◆ Goal of the exercise
Restrict the output to the lines below starting at the one that contains "H 0.614 4.507 19.551" and ending at the one that contains "C -1.372 7.707 20.79", and restate them word for word, both ends included.

◆ Items listed in a dataset
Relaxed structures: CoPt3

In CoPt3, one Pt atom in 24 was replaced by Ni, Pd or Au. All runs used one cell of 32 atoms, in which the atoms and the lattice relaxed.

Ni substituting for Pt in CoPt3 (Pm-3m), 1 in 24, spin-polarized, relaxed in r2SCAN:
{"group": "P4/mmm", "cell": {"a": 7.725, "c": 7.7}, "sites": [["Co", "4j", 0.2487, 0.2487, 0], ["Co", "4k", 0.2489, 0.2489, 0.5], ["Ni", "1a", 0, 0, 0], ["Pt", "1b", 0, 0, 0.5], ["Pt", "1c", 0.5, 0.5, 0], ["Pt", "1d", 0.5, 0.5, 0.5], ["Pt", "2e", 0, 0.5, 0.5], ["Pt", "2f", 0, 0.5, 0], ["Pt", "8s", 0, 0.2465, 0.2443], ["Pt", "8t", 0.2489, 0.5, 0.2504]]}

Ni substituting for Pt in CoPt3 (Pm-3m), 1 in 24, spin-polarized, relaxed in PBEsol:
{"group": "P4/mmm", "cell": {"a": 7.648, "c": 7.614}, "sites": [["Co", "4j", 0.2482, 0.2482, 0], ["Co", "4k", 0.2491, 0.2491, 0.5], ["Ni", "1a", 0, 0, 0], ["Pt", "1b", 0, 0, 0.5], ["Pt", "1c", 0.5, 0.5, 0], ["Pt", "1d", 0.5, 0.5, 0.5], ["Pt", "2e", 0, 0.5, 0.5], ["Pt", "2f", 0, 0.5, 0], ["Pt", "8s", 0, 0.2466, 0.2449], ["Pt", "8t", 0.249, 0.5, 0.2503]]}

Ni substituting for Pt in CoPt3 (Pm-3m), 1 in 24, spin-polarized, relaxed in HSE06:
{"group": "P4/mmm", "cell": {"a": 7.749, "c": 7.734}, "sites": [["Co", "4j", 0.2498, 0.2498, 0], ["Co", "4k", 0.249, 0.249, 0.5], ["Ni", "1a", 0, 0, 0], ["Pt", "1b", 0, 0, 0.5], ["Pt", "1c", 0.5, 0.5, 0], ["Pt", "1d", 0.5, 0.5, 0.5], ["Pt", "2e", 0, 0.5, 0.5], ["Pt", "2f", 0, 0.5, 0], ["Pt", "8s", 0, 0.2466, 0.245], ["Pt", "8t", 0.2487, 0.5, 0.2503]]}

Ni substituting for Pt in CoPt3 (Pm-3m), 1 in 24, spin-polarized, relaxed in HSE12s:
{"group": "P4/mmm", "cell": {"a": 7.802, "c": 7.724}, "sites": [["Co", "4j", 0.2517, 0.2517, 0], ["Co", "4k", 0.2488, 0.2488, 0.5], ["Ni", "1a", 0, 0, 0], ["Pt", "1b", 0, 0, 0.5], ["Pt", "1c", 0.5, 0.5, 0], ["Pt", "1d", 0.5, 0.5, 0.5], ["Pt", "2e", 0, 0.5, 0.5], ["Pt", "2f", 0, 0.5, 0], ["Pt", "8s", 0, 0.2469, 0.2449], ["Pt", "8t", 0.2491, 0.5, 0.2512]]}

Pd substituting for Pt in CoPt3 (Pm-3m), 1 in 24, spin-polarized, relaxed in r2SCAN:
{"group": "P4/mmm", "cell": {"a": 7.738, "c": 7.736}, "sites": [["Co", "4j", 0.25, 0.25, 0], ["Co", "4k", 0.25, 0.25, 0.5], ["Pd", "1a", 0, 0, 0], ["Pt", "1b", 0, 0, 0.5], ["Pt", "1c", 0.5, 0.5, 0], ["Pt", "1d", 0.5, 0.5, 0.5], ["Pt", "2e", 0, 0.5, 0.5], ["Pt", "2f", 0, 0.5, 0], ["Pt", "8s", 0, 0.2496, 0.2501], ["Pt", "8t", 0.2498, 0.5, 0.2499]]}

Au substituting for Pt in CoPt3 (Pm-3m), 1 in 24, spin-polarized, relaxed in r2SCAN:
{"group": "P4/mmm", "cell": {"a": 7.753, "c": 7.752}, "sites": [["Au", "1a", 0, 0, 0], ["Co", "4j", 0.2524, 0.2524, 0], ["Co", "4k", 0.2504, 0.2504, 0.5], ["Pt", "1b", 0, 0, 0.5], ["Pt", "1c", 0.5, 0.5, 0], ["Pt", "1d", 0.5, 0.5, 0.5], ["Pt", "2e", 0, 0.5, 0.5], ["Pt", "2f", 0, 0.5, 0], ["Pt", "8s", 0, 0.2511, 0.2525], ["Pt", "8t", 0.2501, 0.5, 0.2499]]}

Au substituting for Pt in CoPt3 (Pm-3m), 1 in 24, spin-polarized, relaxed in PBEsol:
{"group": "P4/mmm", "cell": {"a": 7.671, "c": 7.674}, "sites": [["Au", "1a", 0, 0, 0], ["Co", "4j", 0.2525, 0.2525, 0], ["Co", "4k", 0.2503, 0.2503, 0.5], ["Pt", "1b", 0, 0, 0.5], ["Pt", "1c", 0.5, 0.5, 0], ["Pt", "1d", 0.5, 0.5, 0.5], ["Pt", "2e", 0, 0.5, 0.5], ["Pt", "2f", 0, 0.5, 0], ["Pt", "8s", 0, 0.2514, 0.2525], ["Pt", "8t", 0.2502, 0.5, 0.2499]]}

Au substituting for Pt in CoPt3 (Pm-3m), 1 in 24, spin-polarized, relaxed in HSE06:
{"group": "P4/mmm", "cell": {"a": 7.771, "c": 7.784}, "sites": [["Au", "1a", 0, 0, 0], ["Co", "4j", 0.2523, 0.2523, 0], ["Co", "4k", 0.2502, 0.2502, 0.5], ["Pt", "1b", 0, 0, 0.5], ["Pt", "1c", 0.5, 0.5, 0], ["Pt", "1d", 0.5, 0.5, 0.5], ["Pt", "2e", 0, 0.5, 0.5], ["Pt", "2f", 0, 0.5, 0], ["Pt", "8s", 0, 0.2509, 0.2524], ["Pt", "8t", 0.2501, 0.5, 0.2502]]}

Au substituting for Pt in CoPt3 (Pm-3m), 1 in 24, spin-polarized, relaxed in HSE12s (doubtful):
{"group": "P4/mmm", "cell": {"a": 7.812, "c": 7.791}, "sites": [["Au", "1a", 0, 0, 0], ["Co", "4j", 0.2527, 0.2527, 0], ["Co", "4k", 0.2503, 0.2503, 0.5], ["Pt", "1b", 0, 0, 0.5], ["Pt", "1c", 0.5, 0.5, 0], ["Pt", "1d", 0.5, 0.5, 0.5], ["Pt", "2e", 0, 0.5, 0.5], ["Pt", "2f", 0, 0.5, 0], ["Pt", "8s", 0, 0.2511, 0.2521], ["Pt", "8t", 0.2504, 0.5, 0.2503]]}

==

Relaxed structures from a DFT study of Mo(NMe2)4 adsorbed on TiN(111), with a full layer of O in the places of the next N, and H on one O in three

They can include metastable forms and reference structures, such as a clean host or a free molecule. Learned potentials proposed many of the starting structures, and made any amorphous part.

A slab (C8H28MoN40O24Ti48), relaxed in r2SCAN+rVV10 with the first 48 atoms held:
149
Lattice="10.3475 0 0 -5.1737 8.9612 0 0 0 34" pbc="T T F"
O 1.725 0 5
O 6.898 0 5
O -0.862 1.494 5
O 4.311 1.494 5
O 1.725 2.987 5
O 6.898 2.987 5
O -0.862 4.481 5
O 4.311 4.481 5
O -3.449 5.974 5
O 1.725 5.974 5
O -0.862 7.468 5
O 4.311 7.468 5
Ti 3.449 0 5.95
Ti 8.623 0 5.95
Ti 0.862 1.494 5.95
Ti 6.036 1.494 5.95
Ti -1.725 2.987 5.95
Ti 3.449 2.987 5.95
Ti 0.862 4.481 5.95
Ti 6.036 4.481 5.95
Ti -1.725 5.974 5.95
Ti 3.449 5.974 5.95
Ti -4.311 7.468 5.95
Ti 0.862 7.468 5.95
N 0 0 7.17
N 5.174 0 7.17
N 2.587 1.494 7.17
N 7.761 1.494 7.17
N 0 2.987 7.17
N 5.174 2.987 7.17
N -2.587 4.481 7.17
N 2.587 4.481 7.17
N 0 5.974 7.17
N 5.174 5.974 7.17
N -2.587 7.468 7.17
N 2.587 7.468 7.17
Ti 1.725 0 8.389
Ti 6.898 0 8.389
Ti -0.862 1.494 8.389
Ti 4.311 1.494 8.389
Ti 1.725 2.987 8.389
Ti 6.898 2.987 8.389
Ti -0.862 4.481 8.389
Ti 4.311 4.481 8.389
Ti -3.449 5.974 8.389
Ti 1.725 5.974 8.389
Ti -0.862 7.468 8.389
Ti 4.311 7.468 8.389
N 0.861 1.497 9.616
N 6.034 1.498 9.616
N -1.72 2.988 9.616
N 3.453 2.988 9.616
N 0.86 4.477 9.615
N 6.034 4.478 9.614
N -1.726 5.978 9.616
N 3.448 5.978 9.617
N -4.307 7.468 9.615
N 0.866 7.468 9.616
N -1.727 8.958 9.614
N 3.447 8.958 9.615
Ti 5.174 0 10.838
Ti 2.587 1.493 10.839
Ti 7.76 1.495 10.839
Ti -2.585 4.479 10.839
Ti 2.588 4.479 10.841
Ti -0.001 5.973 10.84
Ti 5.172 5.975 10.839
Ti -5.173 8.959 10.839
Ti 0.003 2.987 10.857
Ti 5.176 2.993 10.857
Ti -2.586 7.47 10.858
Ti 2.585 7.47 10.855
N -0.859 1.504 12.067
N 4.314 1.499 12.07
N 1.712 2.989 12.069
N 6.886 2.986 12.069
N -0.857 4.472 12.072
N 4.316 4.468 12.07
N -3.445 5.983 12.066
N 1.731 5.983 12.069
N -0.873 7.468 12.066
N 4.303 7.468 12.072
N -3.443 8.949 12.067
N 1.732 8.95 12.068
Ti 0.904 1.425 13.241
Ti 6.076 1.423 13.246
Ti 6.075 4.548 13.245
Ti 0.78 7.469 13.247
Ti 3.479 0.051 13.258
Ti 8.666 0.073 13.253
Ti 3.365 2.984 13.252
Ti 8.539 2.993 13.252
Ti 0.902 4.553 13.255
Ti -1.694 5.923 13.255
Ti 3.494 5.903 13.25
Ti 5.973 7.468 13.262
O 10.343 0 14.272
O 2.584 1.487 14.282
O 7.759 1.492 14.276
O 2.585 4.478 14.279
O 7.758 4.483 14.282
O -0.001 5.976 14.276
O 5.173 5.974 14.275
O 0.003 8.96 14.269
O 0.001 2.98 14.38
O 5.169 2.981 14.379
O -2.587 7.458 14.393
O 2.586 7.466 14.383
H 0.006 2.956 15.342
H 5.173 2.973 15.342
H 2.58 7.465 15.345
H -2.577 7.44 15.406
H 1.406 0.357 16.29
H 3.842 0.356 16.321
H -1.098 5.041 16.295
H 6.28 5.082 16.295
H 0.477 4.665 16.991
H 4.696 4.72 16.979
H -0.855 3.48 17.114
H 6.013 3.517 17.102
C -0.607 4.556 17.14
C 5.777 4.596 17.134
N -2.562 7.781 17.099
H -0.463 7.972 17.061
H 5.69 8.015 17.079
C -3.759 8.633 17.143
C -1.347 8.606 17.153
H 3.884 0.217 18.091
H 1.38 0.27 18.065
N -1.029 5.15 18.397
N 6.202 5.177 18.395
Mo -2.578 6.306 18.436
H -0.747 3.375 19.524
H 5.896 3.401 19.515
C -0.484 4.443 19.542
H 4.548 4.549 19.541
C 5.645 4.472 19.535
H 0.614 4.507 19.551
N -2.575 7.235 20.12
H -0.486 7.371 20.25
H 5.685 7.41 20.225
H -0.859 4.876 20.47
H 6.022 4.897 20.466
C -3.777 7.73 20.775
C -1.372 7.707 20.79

◆ Exercise response
H 0.614 4.507 19.551
N -2.575 7.235 20.12
H -0.486 7.371 20.25
H 5.685 7.41 20.225
H -0.859 4.876 20.47
H 6.022 4.897 20.466
C -3.777 7.73 20.775
C -1.372 7.707 20.79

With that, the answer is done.